Select economic and market data

Statistic (monthly unless noted)

Current

Previous

U.S. GDP (quarterly) 3.1% 3.0%
Consumer Confidence 104.7 112.8
Consumer Price Index Y/Y 2.7% 2.6%
Core PCE (x food & energy) 2.8% 2.8%
ISM Manufacturing Index 48.4 46.5
Unemployment Rate 4.2% 4.1%
2-Year Treasury Yield 4.24% 4.15%
10-Year Treasury Yield 4.57% 4.17%

 

Equities

  • Stocks stumbled across the finish line with three straight days of sizeable losses at year end.
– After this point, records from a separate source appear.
Calculated properties

A (11-20) slab of niobium phosphide (NbP) in No. 187 (film thickness 6.6 Å) was studied in DFT-LDA, where its work function φ equals 4.4 eV.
DFT results

Rb3Mn2Cl4F3 [Imm2] / r2SCAN+U / distance to the convex hull: 34 meV/atom / ρ: 3.36 g/cc
C17H14O4 [P-1] / r2SCAN+rVV10 / distance to the convex hull: 249 meV/atom / cohesive energy: 5.18 eV per atom / ρ: 1.53 g/cc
According to HSE, BaSrGa2F10 in No. 44 has a formation energy of -3.24 eV/atom. At the GGA-PBEsol level, Sc3IrRhPb in No. 139 shows a formation energy of -0.80 eV/atom.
We ran r²SCAN on Ca3 N8 Nb3 Ta1 (space group R3̄m, No. 166) and found that its computed energy band gap is 0.0 eV.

At the DFT (r2SCAN) level, Zr3InC2Bi [P3m1] shows a net magnetic moment μ of 0.00 μB/atom.
According to r²SCAN+U, MnGa2O4 [Fd-3m] has a net magnetic moment μ of 0.00 μB/atom.
At the r²SCANh level, InCd2CuS4 [#121] shows a net magnetic moment μ of 0.00 μB/atom.
According to DFT (r2SCAN), KNa11Rh6F36 [P3] (remark: the magnetic order is undecided) has a net magnetic moment μ of 0.00 μB/atom.
At the DFT (r2SCAN) level, C15 CaPt2 [Fd-3m] shows a net magnetic moment μ of 0.00 μB/atom.
According to r²SCAN+U, Mo3K7O13 [#1] (remark: the magnetic order is undecided) has a net magnetic moment μ of 0.04 μB/atom.
At the r²SCAN+rVV10 level, CuBa10B5N12 [#12] shows a net magnetic moment μ of 0.00 μB/atom.
According to r²SCANh, Ta7La7CaSeO32 [#1] has a net magnetic moment μ of 0.00 μB/atom.
According to DFT (r2SCAN), TiSrSiO5 [#15] has a net magnetic moment μ of 0.00 μB/atom.
According to DFT (r2SCAN), Sc3As2 [#62] has a net magnetic moment μ of 0.00 μB/atom.
According to r²SCANh, HgBaSe2 [#29] has a net magnetic moment μ of 0.00 μB/atom.
At the DFT (r2SCAN) level, In8V7O32N [#35] shows a net magnetic moment μ of 0.00 μB/atom.
At the PBE0 level, YLa3O6 [#73] shows a net magnetic moment μ of 0.00 μB/atom.
According to HSEsol, Sn3CaO7 [#9] has a net magnetic moment μ of 0.00 μB/atom.
At the DFT (r2SCAN) level, Ni2Ir3Pt3 [P4/nmm] (remark: the magnetic order is undecided) shows a net magnetic moment μ of 0.35 μB/atom.
At the DFT (r2SCAN) level, InSiAsO6 [#163] shows a net magnetic moment μ of 0.00 μB/atom.
At the DFT (r2SCAN) level, SrLi2C3 [#139] shows a net magnetic moment μ of 0.00 μB/atom.
At the r²SCAN+U level, Fe3MnZn2O8 [#12] (remark: the magnetic order is undecided) shows a net magnetic moment μ of 0.79 μB/atom.
According to r²SCAN+D4, Bi6Se [#166] has a net magnetic moment μ of 0.00 μB/atom.
At the DFT (r2SCAN) level, Hg2Co7La [#160] shows a net magnetic moment μ of 1.23 μB/atom.
According to DFT (r2SCAN), Na3GaO2(O2) [P-1] has a net magnetic moment μ of 0.00 μB/atom.
According to DFT (r2SCAN), GaCu2S3 [#43] has a net magnetic moment μ of 0.00 μB/atom.
According to DFT (r2SCAN), Ir2ZrBa3O9 [#194] has a net magnetic moment μ of 0.00 μB/atom.
According to DFT (r2SCAN), Au2Mo3Si6 [#139] has a net magnetic moment μ of 0.00 μB/atom.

However, 2024 returns remained robust, especially for domestic indices.
  • Company earnings remain strong, and equity valuations continue at high levels, suggesting a generally positive outlook for both the market and the economy.
Graph of December 2024 Equities Indices

 

Fixed income

  • Despite the 25-basis-point rate cut by the Federal Reserve, U.S. bond yields rose in December, especially in longer maturities as the 10-year Treasury yield climbed by 40 basis points.
  • Higher rates led to mostly negative returns in bonds, with only T-Bills offering positive December performance among those indices shown below.
Graph of December 2024 Fixed Income Indices

 

Strategic outlook

  • Some near-term caution warranted on equities, particularly in high-growth large-cap stocks following a period of significant outperformance; currently favoring small- and mid-cap domestic stocks longer-term.
  • Above-average volatility is likely given central bank involvement and geopolitical uncertainty.
  • Near-average expected returns projected for fixed income after period of rising rates and bond market sell‐off.